15 Kasım 2011 Salı 08:19
I have had a quick look at the Powershell Cmdlets, but as far as I can see they only provide overall performance information for the entire cluster. I am not sure that this is correct, I haven't investigated it in details. I would like to get the performance per node, or node group.
18 Kasım 2011 Cuma 18:27
Here is an example:
PS C:\Windows\system32> get-hpcmetricvalue -NodeName <name of Machine>
NodeName Metric Counter Value
-------- ------ ------- -----
<name of Machine> HPCContextSwitches 1336.328
<name of Machine> HPCCoresInUse 0
<name of Machine> HPCCpuUsage _Total 28.84661
<name of Machine> HPCDiskQueue _Total 0
<name of Machine> HPCDiskSpace _Total 94.30038
<name of Machine> HPCDiskSpace C: 94.30038
<name of Machine> HPCDiskThroughput _Total 0
<name of Machine> HPCJobsRunning 0
PS C:\Windows\system32> get-help get-hpcmetricvalue
Gets the current value of the specified metrics that HPC Cluster Manager
uses in the heat maps for the nodes and the monitoring charts.
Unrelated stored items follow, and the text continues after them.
Surrogate-model predictions

[ML-r2SCAN meta-GGA] Zr4Al4Ga2Cu9Pd (P4/mmm), Al and Pd on each other's sites, charge: 0: energy required to interchange two atoms on nearby lattice sites = 0.63 eV
[ML-r2SCAN meta-GGA] VIrRhW (Pm), one iridium and one tungsten atom with their lattice sites swapped, charge: 0: energy required to interchange two atoms on nearby lattice sites = 0.10 eV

{"compound": "La3Ag3Ga8", "space_group": "Immm", "method": "ML-r²SCAN", "plasma energy [eV]": 2.69}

formula	theory	rigid work of separation [J m⁻²]
monolayer HfSe2 on In(001)	ML-r2SCAN+rVV10	0.4
W(111) contact to 1L Bi2Te3	ML-r2SCAN+rVV10	3.1
monolayer InSe on TiC(100)	ML-r2SCAN+rVV10	0.4
Ga(010) contact to 1L GeSe	ML-r2SCAN+rVV10	1.2
monolayer ZrS3 on Ag(100)	ML-r2SCAN+rVV10	0.8
monolayer WSi2N4 on Au(100)	ML-r2SCAN+rVV10	0.5
Tl(0001) contact to 1L GaTe	ML-r2SCAN+rVV10	0.4
Ni(100) contact to 1L TiS3	ML-r2SCAN+rVV10	3.4
VN(100) contact to 1L WS2	ML-r2SCAN+rVV10	0.6
Al(110) contact to 1L BiOBr	ML-r2SCAN+rVV10	0.3
monolayer PtS2 on TaS2	ML-r2SCAN+rVV10	0.3
NiAl(110) contact to 1L HfSe2	ML-r2SCAN+rVV10	0.5
Cd(10-10) contact to 1L Sb2Te3	ML-r2SCAN+rVV10	0.5
Ti3C2Cl2 contact to 1L MoSe2	ML-r2SCAN+rVV10	0.3
Au(100) contact to 1L BiOCl	ML-r2SCAN+rVV10	0.4
Rh(100) contact to 1L HfS2	ML-r2SCAN+rVV10	2.0
HfTe2 contact to 1L SnS2	ML-r2SCAN+rVV10	0.2
Ni(100) contact to 1L phosphorene	ML-r2SCAN+rVV10	4.2
monolayer MoSi2N4 on HfTe2	ML-r2SCAN+rVV10	0.3
monolayer WSSe (Se side down) on PtTe	ML-r2SCAN+rVV10	0.3
Pt(111) contact to 1L ZrS3	ML-r2SCAN+rVV10	1.4
Au(100) contact to 1L PtTe2	ML-r2SCAN+rVV10	1.1
Cu3Au(111) contact to 1L WSi2N4	ML-r2SCAN+rVV10	0.4
W(111) contact to 1L SnS	ML-r2SCAN+rVV10	4.1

For information about the parameters for this cmdlet, additional remarks,
and examples, type: "Get-Help Get-HpcMetricValue -online". To download a
Help file for all of the cmdlets that this product provides, see
Get-HpcMetricValue [[-Name] <String>] [-Counter <String>] [-MetricTarget <MetricTarget>] [-Node <HpcNode>] [- Scheduler <String>] [-Type <String>] [<CommonParameters>]
Get-HpcMetricValue [[-Name] <String>] [-Counter <String>] [-MetricTarget <MetricTarget>] [-NodeName <String>] [-Scheduler <String>] [-Type <String>] [<CommonParameters>]
Gets the current value of the specified set of metrics for the specified
nodes that HPC Cluster Manager uses in the heat maps for the nodes and
the monitoring charts.
You can specify the metric values that you want to get by any combination
of the names of the metrics, the locations where the metrics are
generated, and the categories for the metrics. You can specify the nodes
for which you want to get the metric values by specifying the node name
or an HpcNode object for the NodeName or Node parameters, respectively.
If you do not specify any names, locations, or categories, the
Get-HpcMetricValue cmdlet gets the values of all of the metrics for the
specified nodes, or for all of nodes in the HPC cluster if no nodes are
Online Version: http://go.microsoft.com/fwlink/?LinkId=182816
To see the examples, type: "get-help Get-HpcMetricValue -examples".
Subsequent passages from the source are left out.